Ponzi on the Potomac

Published September 23, 2011

Ida May Fuller worked as a schoolteacher and secretary during her long life – a life without marriage, children, political power or business influence yet a life that achieved one of the greatest returns on investment in American history.

The woman who came to be known to family and friends in Brattleboro, Vt., as “Aunt Ida” turned less than $25 into nearly $23,000.

On Jan. 31, 1940, Ida May became the first person to receive a Social Security check. By the time she died on Jan. 31, 1975 – exactly 35 years after receiving her first check – she had collected $22,888 in benefits. She had paid just $24.75 into the Social Security system.

Defenders of Social Security declare it’s not a Ponzi scheme, as Texas Gov. Rick Perry described it in a recent Republican Party presidential debate. One hallmark of a Ponzi scheme is that the first ones in make out like bandits and those who get in late get robbed.

Baby boomers and later generations – we’re in late. None of us can expect to receive nearly 1,000 times more from Social Security than we pay in. But are we in a Ponzi scheme?

Yes, says economist Paul Krugman, winner of the Nobel Prize in economics and leftist columnist for the New York Times: “In practice it has turned out to be strongly redistributionist, but only because of its Ponzi game aspect, in which each generation takes more out than it put in. Well, the Ponzi game will soon be over, thanks to changing demographics, so that the typical recipient henceforth will get only about as much as he or she put in.”

Yes, said leftist Nobel Prize-winning economist Paul Samuelson. In 1967, before the changing demographics noted by Mr. Krugman were understood, Samuelson defended Social Security by writing that “the beauty of social insurance is that it is actuarially unsound.” He added, “Social Security is squarely based on what has been called the eighth wonder of the world – compound interest. A growing nation is the greatest Ponzi game ever contrived.”

The Nobel Prize-winning free-market economist Milton Friedman in 1999 wrote a column on Social Security for the New York Times headlined “The Biggest Ponzi Scheme on Earth.”

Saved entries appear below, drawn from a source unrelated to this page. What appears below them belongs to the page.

{"compound": "Ag4 K1 Rb3 Se4", "space_group": "I4mm", "system": "+5.4% [001]/[110] shear strain", "method": "HSE06", "mean NN distance [angstrom]": 2.999, "min. K–1NN distance [angstrom]": 3.360, "longest K–neighbour distance in the first coordination sphere [angstrom]": 3.481}
{"compound": "Ga2Al2N3As", "space_group": "Cmm2", "system": "on the lattice of Ga2Al2N3P", "method": "r2SCAN", "mean NN distance [angstrom]": 1.990, "⟨d⟩ from the As site to its 4 NNs [angstrom]": 2.243}
{"compound": "Fe1 Nb1 Ni1 Si2", "space_group": "I-4m2", "system": "cell parameters taken from ZrFeNiSi2", "method": "r2SCAN", "mean NN distance [angstrom]": 2.376, "⟨d⟩ from the Nb site to its 16 NNs [angstrom]": 2.970}
{"compound": "ordered Sr0.5Ca0.5O2", "space_group": "C2", "system": "+3% biaxial strain in (001), no Poisson relaxation", "method": "r2SCAN", "mean NN distance [angstrom]": 1.838, "min. Sr–1NN distance [angstrom]": 2.564, "longest Sr–neighbour distance in the first coordination sphere [angstrom]": 2.592}
{"compound": "Ag2 Rh5", "space_group": "I4/mmm", "system": "under uniaxial strain of +3% in the [001] direction, other dimensions fixed", "method": "r2SCAN", "mean NN distance [angstrom]": 2.684, "min. Ag–1NN distance [angstrom]": 2.720, "longest Ag–neighbour distance in the first coordination sphere [angstrom]": 3.036}
{"compound": "ZnCdAs2O7", "space_group": "Cc", "method": "r2SCAN", "remark": "doubtful: two programs disagree under PBEsol", "mean NN distance [angstrom]": 1.757}
{"compound": "InGaSe2I2", "space_group": "Cm", "system": "+1.5% biaxial strain in the (010) plane, other dimensions held", "method": "r2SCAN+D3(BJ)", "mean NN distance [angstrom]": 2.547, "min. In–1NN distance [angstrom]": 2.623, "longest In–neighbour distance in the first coordination sphere [angstrom]": 2.690}
{"compound": "dititanium nitride", "space_group": "Pnnm", "system": "cell parameters taken from Zr2N", "method": "PBEsol", "mean NN distance [angstrom]": 2.185, "⟨d⟩ from the Ti site to its 3 NNs [angstrom]": 2.239}
{"compound": "Ba1 Cu1 Sn1 Zn1", "space_group": "R3m", "system": "cell parameters taken from BaCuZnAl", "method": "r2SCAN", "mean NN distance [angstrom]": 2.728, "⟨d⟩ from the Sn site to its 6 NNs [angstrom]": 2.632}
{"compound": "Si7C", "space_group": "Amm2", "system": "+2.25% shear strain between [100] and [001]", "method": "r2SCAN", "mean NN distance [angstrom]": 2.139, "min. C–1NN distance [angstrom]": 1.994, "longest C–neighbour distance in the first coordination sphere [angstrom]": 2.169}
{"compound": "ordered ReS0.75Se1.25", "space_group": "P3m1", "method": "r2SCAN+D3(BJ)", "mean NN distance [angstrom]": 2.444, "⟨d⟩ from the Re site to its 6 NNs [angstrom]": 2.463}
{"compound": "Cd2 Se1 Sn2 Te3", "space_group": "R3m", "system": "cell parameters taken from Pb2Sn2SeTe3", "method": "PBEsol", "mean NN distance [angstrom]": 2.992, "⟨d⟩ from the Cd site to its 6 NNs [angstrom]": 3.099}
{"compound": "rutile tin(IV) oxide", "space_group": "P4_2/mnm", "system": "+3.6% biaxial strain in (110), no Poisson relaxation", "method": "r2SCAN", "mean NN distance [angstrom]": 2.098, "min. Sn–1NN distance [angstrom]": 2.074, "longest Sn–neighbour distance in the first coordination sphere [angstrom]": 2.145}
{"compound": "Ag1 Al1 S4 Zn2", "space_group": "I-42m", "system": "cell parameters taken from NaZn2AlS4", "method": "r2SCAN", "mean NN distance [angstrom]": 2.337, "⟨d⟩ from the Ag site to its 4 NNs [angstrom]": 2.570}
{"compound": "Al1 N2 Y1", "space_group": "P2/m", "system": "cell parameters taken from ScAlN2", "method": "PBEsol", "mean NN distance [angstrom]": 2.071, "⟨d⟩ from the Y site to its 6 NNs [angstrom]": 2.224}
{"compound": "cubic cadmium(II) telluride", "system": "+3.38% [001]/[110] shear strain", "method": "r2SCAN", "mean NN distance [angstrom]": 2.831, "min. Cd–1NN distance [angstrom]": 2.831, "longest Cd–neighbour distance in the first coordination sphere [angstrom]": 2.850}
{"compound": "Cu5Ge", "space_group": "R32", "system": "+2.4% biaxial strain in the (0001) plane, other dimensions held", "method": "r2SCAN", "mean NN distance [angstrom]": 2.584, "min. Ge–1NN distance [angstrom]": 2.590, "longest Ge–neighbour distance in the first coordination sphere [angstrom]": 2.634}
{"compound": "ZrGeO4", "space_group": "Cmmm", "system": "-2.25% biaxial strain in the (010) plane, other dimensions held", "method": "r2SCAN", "mean NN distance [angstrom]": 1.898, "min. O–1NN distance [angstrom]": 1.829, "longest O–neighbour distance in the first coordination sphere [angstrom]": 2.113}
{"compound": "Al2 B2 Ga1 N5", "space_group": "Cm", "system": "+5.4% [001]/[010] shear strain", "method": "HSE06", "mean NN distance [angstrom]": 1.661, "min. B–1NN distance [angstrom]": 1.559, "longest B–neighbour distance in the first coordination sphere [angstrom]": 1.800}
{"compound": "Au1 B1", "space_group": "P-3m1", "system": "cell parameters taken from PtB", "method": "r2SCAN", "mean NN distance [angstrom]": 1.976, "⟨d⟩ from the Au site to its 4 NNs [angstrom]": 2.283}
{"compound": "CaZnOS", "space_group": "P63mc", "system": "+1.5% uniaxial strain along [11-20], other dimensions held", "method": "r2SCAN", "mean NN distance [angstrom]": 2.111, "min. O–1NN distance [angstrom]": 1.901, "longest O–neighbour distance in the first coordination sphere [angstrom]": 1.901}
{"compound": "C1 N3 Nb2 V2", "space_group": "P4mm", "system": "cell parameters taken from Ti2Nb2CN3", "method": "r2SCAN", "mean NN distance [angstrom]": 2.089, "⟨d⟩ from the V site to its 6 NNs [angstrom]": 2.155}
{"compound": "Ag1 F5 Ga1 Rb1", "space_group": "Pmmm", "system": "cell parameters taken from RbKGaF5", "method": "r2SCAN", "mean NN distance [angstrom]": 2.138, "⟨d⟩ from the Ag site to its 10 NNs [angstrom]": 2.851}
{"compound": "Ge2 Hg1 Pd1 Y1", "space_group": "I-4m2", "system": "cell parameters taken from YPdZnGe2", "method": "r2SCAN", "mean NN distance [angstrom]": 2.569, "⟨d⟩ from the Hg site to its 4 NNs [angstrom]": 2.552}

When left-leaning and right-leaning winners of the Nobel Prize in economics agree Social Security is a Ponzi scheme, surely there is something to the charge.

Friedman’s “Biggest Ponzi Scheme on Earth” column highlighted another hallmark of Ponzi schemes: The “investments” are no such thing.

“Taxes paid by today’s workers are used to pay today’s retirees. If money is left over, it finances other government spending – though, to maintain the insurance fiction, paper entries are created in a ‘trust fund’ that is simultaneously an asset and a liability of the government,” he wrote. “When the benefits that are due exceed the proceeds from payroll taxes, as they will in the not very distant future, the difference will have to be financed by raising taxes, borrowing, creating money, or reducing other government spending. And that is true no matter how large the ‘trust fund.’ “

Then there’s the Social Security Administration itself, which sends regular statements to workers. Look closely, and you’ll read, “Your estimated benefits are based on current law. Congress has made changes to the law in the past and can do so at any time. The law covering benefit amounts may change because, by 2037, the payroll taxes collected will be enough only to pay about 76 percent of scheduled benefits.”

Would you voluntarily invest in something if you knew there would be just 76 percent of the money needed for the promised payout?

At least Ponzi’s victims were not forced to participate in his money-losing schemes.

Steve Stanek is a research fellow at the Heartland Institute in Chicago.